TASK:
List the names of all the header fields, in order and without their values, that open the email below about slow file transfer speeds with the CFQ IO scheduler, from "Message-ID" through "Subject".

READING PASSAGE:
----
[<prev] [next>] [<thread-prev] [thread-next>] [day] [month] [year] [list]
Message-ID: <491BCF0D.8050502@telenet.dn.ua>
Date: Thu, 13 Nov 2008 08:54:05 +0200
From: "Vitaly V. Bursov" <vitalyb@...enet.dn.ua>
To: Jeff Moyer <jmoyer@...hat.com>
CC: Jens Axboe <jens.axboe@...cle.com>, linux-kernel@...r.kernel.org
Subject: Re: Slow file transfer speeds with CFQ IO scheduler in some cases
Jeff Moyer пишет:
> Jens Axboe <jens.axboe@...cle.com> writes:
>
>> On Mon, Nov 10 2008, Jeff Moyer wrote:
>>> Jens Axboe <jens.axboe@...cle.com> writes:
>>>
>>>> On Sun, Nov 09 2008, Vitaly V. Bursov wrote:
>>>>> Hello,
>>>>>
>>>>> I'm building small server system with openvz kernel and have ran into
>>>>> some IO performance problems. Reading a single file via NFS delivers
>>>>> around 9 MB/s over gigabit network, but while reading, say, 2 different
>>>>> or same file 2 times at the same time I get >60MB/s.
----
DATA:
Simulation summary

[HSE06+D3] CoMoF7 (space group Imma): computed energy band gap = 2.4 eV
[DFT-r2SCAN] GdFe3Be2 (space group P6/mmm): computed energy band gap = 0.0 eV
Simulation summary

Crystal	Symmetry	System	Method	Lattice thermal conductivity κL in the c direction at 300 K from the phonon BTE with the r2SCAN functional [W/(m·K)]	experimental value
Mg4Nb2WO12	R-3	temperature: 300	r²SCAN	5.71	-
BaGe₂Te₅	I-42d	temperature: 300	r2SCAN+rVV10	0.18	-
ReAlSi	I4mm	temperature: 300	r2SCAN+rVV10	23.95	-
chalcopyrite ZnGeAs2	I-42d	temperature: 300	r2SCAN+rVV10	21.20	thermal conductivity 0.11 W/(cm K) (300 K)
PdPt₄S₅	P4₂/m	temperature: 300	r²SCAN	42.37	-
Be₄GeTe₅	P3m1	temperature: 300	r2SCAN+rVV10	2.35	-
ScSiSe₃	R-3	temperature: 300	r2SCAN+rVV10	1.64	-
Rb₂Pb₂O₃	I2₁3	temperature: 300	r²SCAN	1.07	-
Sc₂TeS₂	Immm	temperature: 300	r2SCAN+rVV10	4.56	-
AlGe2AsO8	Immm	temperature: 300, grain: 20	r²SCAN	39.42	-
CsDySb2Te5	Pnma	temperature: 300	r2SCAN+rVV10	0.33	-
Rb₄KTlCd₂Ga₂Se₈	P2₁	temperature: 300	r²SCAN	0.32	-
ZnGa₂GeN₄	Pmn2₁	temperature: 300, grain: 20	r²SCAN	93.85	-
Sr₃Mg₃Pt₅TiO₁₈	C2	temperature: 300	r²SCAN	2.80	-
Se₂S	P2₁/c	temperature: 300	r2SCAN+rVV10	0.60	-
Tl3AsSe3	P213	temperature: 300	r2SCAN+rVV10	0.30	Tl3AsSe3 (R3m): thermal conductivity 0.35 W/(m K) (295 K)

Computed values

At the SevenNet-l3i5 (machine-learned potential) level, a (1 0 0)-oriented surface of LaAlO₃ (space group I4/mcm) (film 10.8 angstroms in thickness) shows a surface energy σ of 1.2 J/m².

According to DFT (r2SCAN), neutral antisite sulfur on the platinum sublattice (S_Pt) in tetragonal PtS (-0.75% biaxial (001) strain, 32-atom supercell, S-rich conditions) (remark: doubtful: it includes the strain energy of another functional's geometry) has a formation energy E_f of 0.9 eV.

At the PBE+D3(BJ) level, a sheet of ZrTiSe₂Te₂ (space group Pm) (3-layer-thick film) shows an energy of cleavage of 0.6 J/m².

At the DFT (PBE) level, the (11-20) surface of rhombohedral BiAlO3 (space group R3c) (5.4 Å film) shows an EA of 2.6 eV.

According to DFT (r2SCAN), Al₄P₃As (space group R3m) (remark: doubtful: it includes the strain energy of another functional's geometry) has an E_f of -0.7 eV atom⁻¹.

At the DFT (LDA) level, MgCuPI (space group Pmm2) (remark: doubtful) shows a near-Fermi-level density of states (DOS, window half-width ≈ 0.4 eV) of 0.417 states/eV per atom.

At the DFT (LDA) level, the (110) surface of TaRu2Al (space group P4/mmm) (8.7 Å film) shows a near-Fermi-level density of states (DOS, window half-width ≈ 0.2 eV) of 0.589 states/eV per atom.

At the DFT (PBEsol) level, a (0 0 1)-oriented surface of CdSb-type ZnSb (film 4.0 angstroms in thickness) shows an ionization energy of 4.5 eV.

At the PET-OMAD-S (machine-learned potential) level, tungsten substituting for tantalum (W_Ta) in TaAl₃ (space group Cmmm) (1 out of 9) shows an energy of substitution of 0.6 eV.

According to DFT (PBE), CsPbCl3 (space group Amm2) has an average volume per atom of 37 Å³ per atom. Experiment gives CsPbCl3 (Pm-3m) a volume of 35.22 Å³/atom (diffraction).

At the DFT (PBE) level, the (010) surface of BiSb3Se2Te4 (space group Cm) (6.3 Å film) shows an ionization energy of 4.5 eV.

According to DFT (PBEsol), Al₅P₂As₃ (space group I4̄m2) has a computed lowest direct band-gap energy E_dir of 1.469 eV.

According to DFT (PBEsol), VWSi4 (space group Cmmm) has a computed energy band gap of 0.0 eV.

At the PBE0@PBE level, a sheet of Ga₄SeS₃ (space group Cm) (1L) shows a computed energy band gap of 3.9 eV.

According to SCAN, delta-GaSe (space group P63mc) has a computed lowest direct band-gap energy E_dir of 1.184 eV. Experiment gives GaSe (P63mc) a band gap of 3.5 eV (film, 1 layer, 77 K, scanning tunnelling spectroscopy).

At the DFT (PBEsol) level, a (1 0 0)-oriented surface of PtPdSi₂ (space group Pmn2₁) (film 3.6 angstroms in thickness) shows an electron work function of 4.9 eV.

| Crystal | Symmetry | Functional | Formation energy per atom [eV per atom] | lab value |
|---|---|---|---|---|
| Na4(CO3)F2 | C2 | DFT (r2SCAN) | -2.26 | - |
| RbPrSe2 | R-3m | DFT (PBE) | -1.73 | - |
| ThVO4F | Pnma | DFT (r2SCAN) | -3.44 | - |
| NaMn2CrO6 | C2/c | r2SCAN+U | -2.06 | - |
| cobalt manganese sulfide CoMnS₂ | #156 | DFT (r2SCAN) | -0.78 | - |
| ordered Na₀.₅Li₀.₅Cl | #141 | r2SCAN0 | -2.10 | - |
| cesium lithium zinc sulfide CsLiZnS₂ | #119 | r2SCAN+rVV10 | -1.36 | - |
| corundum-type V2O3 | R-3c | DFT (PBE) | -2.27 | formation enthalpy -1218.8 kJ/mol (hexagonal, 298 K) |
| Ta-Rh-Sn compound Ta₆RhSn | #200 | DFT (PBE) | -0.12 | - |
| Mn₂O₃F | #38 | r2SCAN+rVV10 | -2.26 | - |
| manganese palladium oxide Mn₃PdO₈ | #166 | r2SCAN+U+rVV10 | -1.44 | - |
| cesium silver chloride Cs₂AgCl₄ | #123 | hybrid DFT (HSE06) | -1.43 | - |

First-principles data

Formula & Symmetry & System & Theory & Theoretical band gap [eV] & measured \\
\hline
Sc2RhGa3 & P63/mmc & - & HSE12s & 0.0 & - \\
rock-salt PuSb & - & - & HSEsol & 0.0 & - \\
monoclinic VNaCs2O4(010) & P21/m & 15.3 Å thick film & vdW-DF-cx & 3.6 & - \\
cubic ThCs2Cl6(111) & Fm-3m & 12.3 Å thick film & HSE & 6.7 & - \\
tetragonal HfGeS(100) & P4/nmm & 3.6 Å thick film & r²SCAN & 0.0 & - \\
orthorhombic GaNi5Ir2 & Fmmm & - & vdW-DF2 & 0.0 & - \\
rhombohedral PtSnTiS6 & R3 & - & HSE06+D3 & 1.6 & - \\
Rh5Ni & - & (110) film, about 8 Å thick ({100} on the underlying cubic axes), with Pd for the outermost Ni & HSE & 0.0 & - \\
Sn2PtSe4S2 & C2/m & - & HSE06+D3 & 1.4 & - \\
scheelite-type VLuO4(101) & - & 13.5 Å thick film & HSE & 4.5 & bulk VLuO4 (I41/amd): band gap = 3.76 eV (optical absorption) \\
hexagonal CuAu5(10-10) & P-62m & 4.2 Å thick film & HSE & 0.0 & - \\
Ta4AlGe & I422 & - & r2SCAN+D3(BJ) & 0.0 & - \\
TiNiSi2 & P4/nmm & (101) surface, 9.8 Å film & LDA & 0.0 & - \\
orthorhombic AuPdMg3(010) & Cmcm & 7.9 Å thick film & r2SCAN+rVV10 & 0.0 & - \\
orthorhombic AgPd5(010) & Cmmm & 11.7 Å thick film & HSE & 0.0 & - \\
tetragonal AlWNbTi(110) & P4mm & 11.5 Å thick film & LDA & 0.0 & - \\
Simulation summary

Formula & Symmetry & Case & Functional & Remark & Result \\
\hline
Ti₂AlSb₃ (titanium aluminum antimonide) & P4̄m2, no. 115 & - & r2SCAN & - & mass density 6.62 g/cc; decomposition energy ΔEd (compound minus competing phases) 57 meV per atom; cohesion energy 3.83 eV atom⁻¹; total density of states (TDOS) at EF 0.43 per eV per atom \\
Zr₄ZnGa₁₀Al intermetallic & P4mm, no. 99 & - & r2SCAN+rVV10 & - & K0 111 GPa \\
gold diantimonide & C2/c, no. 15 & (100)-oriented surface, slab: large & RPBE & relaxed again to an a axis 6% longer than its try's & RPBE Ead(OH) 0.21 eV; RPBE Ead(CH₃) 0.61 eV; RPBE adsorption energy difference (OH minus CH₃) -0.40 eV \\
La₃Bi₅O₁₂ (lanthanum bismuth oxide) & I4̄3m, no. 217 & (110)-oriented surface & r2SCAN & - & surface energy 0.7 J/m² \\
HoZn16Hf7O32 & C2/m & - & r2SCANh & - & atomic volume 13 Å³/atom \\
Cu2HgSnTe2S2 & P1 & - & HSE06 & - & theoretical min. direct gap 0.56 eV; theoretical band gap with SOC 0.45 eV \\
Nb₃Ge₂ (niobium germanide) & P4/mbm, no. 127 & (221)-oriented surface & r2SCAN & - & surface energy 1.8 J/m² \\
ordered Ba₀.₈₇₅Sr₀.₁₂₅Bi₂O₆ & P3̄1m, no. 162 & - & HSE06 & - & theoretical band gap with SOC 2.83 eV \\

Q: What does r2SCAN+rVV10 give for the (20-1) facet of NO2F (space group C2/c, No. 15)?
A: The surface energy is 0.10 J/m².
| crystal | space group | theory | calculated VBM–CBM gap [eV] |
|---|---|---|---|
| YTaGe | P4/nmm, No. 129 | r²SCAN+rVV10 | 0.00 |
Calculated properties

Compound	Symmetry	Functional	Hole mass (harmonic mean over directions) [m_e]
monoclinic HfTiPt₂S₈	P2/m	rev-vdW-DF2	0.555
----
WRITTEN SOLUTION:
- Message-ID
- Date
- From
- To
- CC
- Subject